Contrary to the defendant's contention, the Supreme Court properly assessed 15 points under risk factor 11, as the People established by clear and convincing evidence that the defendant had a history of substance abuse (see People v Bullock, 217 AD3d 886, 887 [2023]; People v Oliver, 215 AD3d 772, 773 [2023]). The defendant received four disciplinary sanctions for drug use and was referred to an alcohol and substance abuse treatment program while he was incarcerated (see People v Bullock, 217 AD3d at 887; People v Oliver, 215 AD3d at 773; People v Aldarondo, 136 AD3d 770, 770-771 [2016]). Additionally, the defendant reported to a probation officer that he had a history of drug abuse (see People v Aldarondo, 136 AD3d at 771).

The Supreme Court also properly assessed 10 points under risk factor 13, as the People established by clear and convincing evidence that the defendant's conduct while supervised [*2]was unsatisfactory.
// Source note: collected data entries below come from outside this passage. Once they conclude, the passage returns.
Simulation summary

compound, space group, system, method, longest distance from Ag to its first shell of neighbours [Å], change in volume [%]
AgSr2, "Pnnm, no. 58", external pressure of 1 GPa, r2SCAN meta-GGA, 3.158, -4.841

1. α-Si3N4, [0001] axis strained uniaxially by -1%: GFN1-xTB (tight binding) (remark: doubtful) hole effective mass (harmonic mean over directions) 2.605 m₀
2. GeSi4C5 [P3m1]: PBEsol theoretical smallest valence-to-conduction band gap at the same k-point 2.891 eV
3. PtOS [P3m1]: vdW-DF theoretical smallest valence-to-conduction band gap at the same k-point 1.169 eV
4. Ge3Si5 [Cmm2]: MACE-MPA-0 (machine-learned potential) (remark: without LO-TO splitting) highest phonon wavenumber at q = 0 (without LO–TO splitting) 407 1/cm
5. Sn2GePb [Pmm2]: PET-OMAD-S (machine-learned potential) volume 33 Å^3/atom
6. CsCl-type ScRu: RPBE electronic density of states near the Fermi level (within about 0.2 eV) 0.994 states/eV per atom, ⟨vF⟩ 4.842 10⁵ m/s, G_Hill 51.25 GPa, VRH Young's modulus 136.2 GPa, elastic constant C11 225.9 GPa, elastic constant C12 85.19 GPa [experimental value: Young's modulus = 155 GPa (B2)]
7. NiBr2, two-dimensional (2D) nanosheet, in-plane uniaxial ε = +2%, ⊥ shortest lattice translation, other dimensions kept constant: PBEsol average nearest-neighbor distance 2.501 angstrom, distance between the outermost atomic planes 2.736 angstrom, shortest Ni nearest-neighbour distance 2.501 angstrom, d_max from Ni to its first coordination shell 2.521 angstrom
8. Pb4SnS4Se [R3m], -2.4% biaxial strain in the (11-20) plane, other dimensions held: SevenNet-l3i5 (machine-learned potential) E(ε) − E(0) 12.31 meV per atom, mean in-plane stress (negative in compression) -3.187 GPa
9. CdZnSnO4 [Imma], biaxially strained by +1.6% in the (010) plane: HSE06@PBE theoretical smallest valence-to-conduction band gap at the same k-point 1.967 eV
10. Pd2TeSe3 [Pc]: optB88-vdW electronic density of states near the Fermi level (within about 0.4 eV) 0.581 states/eV per atom
11. TaNbN2 [P-6m2]: PBE frequency of the lowest Γ-point optical mode (negative values denote imaginary frequencies) 175.6 1/cm
12. NbRu2Al [Fm-3m]: PBE electronic density of states near the Fermi level (within about 0.2 eV) 0.075 states/eV per atom
13. Ca2LaSiP [P4mm]: PBEsol+D3(BJ) volume 30 Å^3/atom
14. BiTe [F-43m]: PBE+D3(BJ) volume 45 Å^3/atom [experimental value: BiTe (P-3m1): volume = 33.89 Å³/atom (diffraction)]
15. Ba3MnV2O9 [P6_3/mmc]: PBE+U max. atomic spin moment ms 4.550 Bohr magnetons
16. Ce2ZnZrO6 [Fm-3m]: r²SCAN net spin moment 0.2 μB/atom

The defendant's conduct while incarcerated resulted in a separate criminal conviction of attempted knowingly make/possess dangerous contraband in prison in the first degree (see People v Averhart, 186 AD3d 1728, 1729 [2020]; People v Crandall, 90 AD3d at 630). In addition, the defendant incurred numerous disciplinary violations while incarcerated, including 16 tier III disciplinary violations and 14 tier II disciplinary violations (see People v Averhart, 186 AD3d at 1729; People v Guadeloupe, 173 AD3d 910, 911 [2019]).
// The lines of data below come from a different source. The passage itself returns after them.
crystal, symmetry, system, method, ionization energy [eV]
bismuth orthophosphate (BiPO4), C2/c, (010) surface plane, DFT-r2SCAN, 6.37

Calculated properties

Q: What does HSE06 on r²SCAN geometries give for an H atom (of a hydroxyl; nearest O at 1.001 and 1.71 Å; its O has Ga at 2.04 Å (which has 5 O), Zn at 2.16 Å (5 O), In at 2.18 Å (6 O)) at interstitial H (charge +1; as a hydroxyl; nearest metals Zn at 2.3 Å, Ga at 2.4 Å, Zn at 2.4 Å, In at 2.6 Å and Zn at 2.7 Å) in amorphous InGaZnO4 (cooled at 3 K/ps) (remark: such values missed their lab check, which had only other elements; a learned potential made the glass)?
A: The quadrupole coupling C_Q of ²H is 0.191 MHz and the field-gradient asymmetry η is 0.03.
DFT results

Crystal & Space group & System & Method & Result & measured \\
\hline
rhombohedral NiO₂ (nickel oxide) & R3̄m & - & LDA & average electron effective mass 1.01 m0 & - \\
rhombohedral Al₇P₂As₅ & R3m & - & PET-OMat-S (machine-learned potential) & bulk modulus B 71 GPa & - \\
monoclinic HfTi₂NiSi₄ (hafnium titanium nickel silicide) & Pm & under biaxial strain of -0.75% in the (100) plane & r²SCAN & maximum distance from Ti to its first-shell neighbors 2.773 Å; lattice strain perpendicular to the (100) planes 0.637 % & - \\
post-perovskite MgGeO₃ & Cmcm & - & PBEsol & density 5.236 g/cm³; nearest-neighbor distance averaged over all atoms 1.937 Å; cell parameter a 2.822 Å; b 9.375 Å; cell parameter along the c axis 6.950 Å; smallest separation between any magnesium atom and another atom 2.034 Å & MgGeO3 (ilmenite, R-3): density = 4.97 g/cm³ \\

First-principles data

Ca3In2O6 (Pmc21), (110) surface by r2SCAN -> surface energy 1.41 J/m2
r2SCAN run on In1 P1 Sr1 [No. 62], (100) slab, 7.4 Å slab finished: work function Φ = 3.68 eV
r2SCAN run on NiAgCu2Al6 [P3m1] finished: formation energy from the elements = -0.25 eV atom⁻¹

" 'A defendant seeking a downward departure from the presumptive risk level has the initial burden of (1) identifying, as a matter of law, an appropriate mitigating factor, namely, a factor which tends to establish a lower likelihood of reoffense or danger to the community and is of a kind, or to a degree, that is otherwise not adequately taken into account by the . . . Guidelines; and (2) establishing the facts in support of its existence by a preponderance of the evidence' " (People v Downes, 216 AD3d 1183, 1183-1184 [2023] [internal quotation marks omitted], quoting People v Jones, 196 AD3d 515, 515 [2021]; see People v Gillotti, 23 NY3d 841, 860 [2014]; see also Sex Offender Registration Act: Risk Assessment Guidelines and Commentary at 4 [2006] [hereinafter Guidelines]). " 'If the defendant makes that twofold showing, the SORA court must exercise its discretion by weighing the mitigating factor to determine whether the totality of the circumstances warrants a departure to avoid an over-assessment of the defendant's dangerousness and risk of sexual recidivism' " (People v Downes, 216 AD3d at 1184, quoting People v Sofo, 168 AD3d 891, 891-892 [2019]; see People v Gillotti, 23 NY3d at 861).
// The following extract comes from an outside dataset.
Formula, Space group, System, Method, Result
Zr3TaS8 (zirconium tantalum sulfide), "R-3m, #166", "sheet, 1 monolayer", r²SCAN+D3(BJ), theoretical bandgap energy 0.0 eV
Ni2Cu intermetallic, "I41/amd, #141", -, hybrid DFT (HSE06), theoretical bandgap energy 0.0 eV
HfSbTe, Immm, -, DFT (r2SCAN), ΔHf -0.7 eV atom⁻¹
CsSnFBr2, "P-1, #2", "neutral vacant Cs site, 30 atoms/cell", HISS, theoretical widest band gap in the vicinity of the Fermi level 2.118 eV; theoretical ε(lowest unoccupied) − ε(highest occupied) 1.409 eV; total magnetic moment per cell 1 μB; largest local magnetic moment (spin contribution) 0.141 μB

Here, the defendant failed to establish that a downward departure was warranted. While a defendant's response to sex offender treatment may qualify as a ground for a downward departure where the response is "exceptional" (Guidelines at 17), the defendant failed to demonstrate by a preponderance of the evidence that his " 'response to treatment, while positive, was exceptional' " (People v Smith, 194 AD3d 767, 768 [2021], quoting People v Diaz, 180 AD3d 817, 818 [2020]).

Although "advanced age" may constitute a basis for a downward departure (Guidelines at 5), the defendant failed to demonstrate that his age at the time of the SORA hearing, 55 years old, constituted an appropriate mitigating factor that minimized his risk of reoffense (see People v Rivera, 207 AD3d 761, 762 [2022]; People v Haims, 203 AD3d 1184, 1186 [2022]).

Moreover, while "[a]n offender's rehabilitation as evidenced by the totality of the record may, under some circumstances, constitute a proper mitigating factor for a downward departure," the defendant did not prove by a preponderance of the evidence the facts in support of this alleged mitigating factor (People v Santogual, 157 AD3d 737, 738 [2018]; see People v Haims, 203 AD3d at 1186). Further, the defendant's expressed remorse was adequately taken into account by the Guidelines (see People v Zambrano, 215 AD3d 989, 989 [2023]; People v Barrott, 199 AD3d 1029, 1030 [2021]).

Accordingly, the Supreme Court properly designated the defendant a level three sex offender. Barros, J.P., Christopher, Dowling and Taylor, JJ., concur.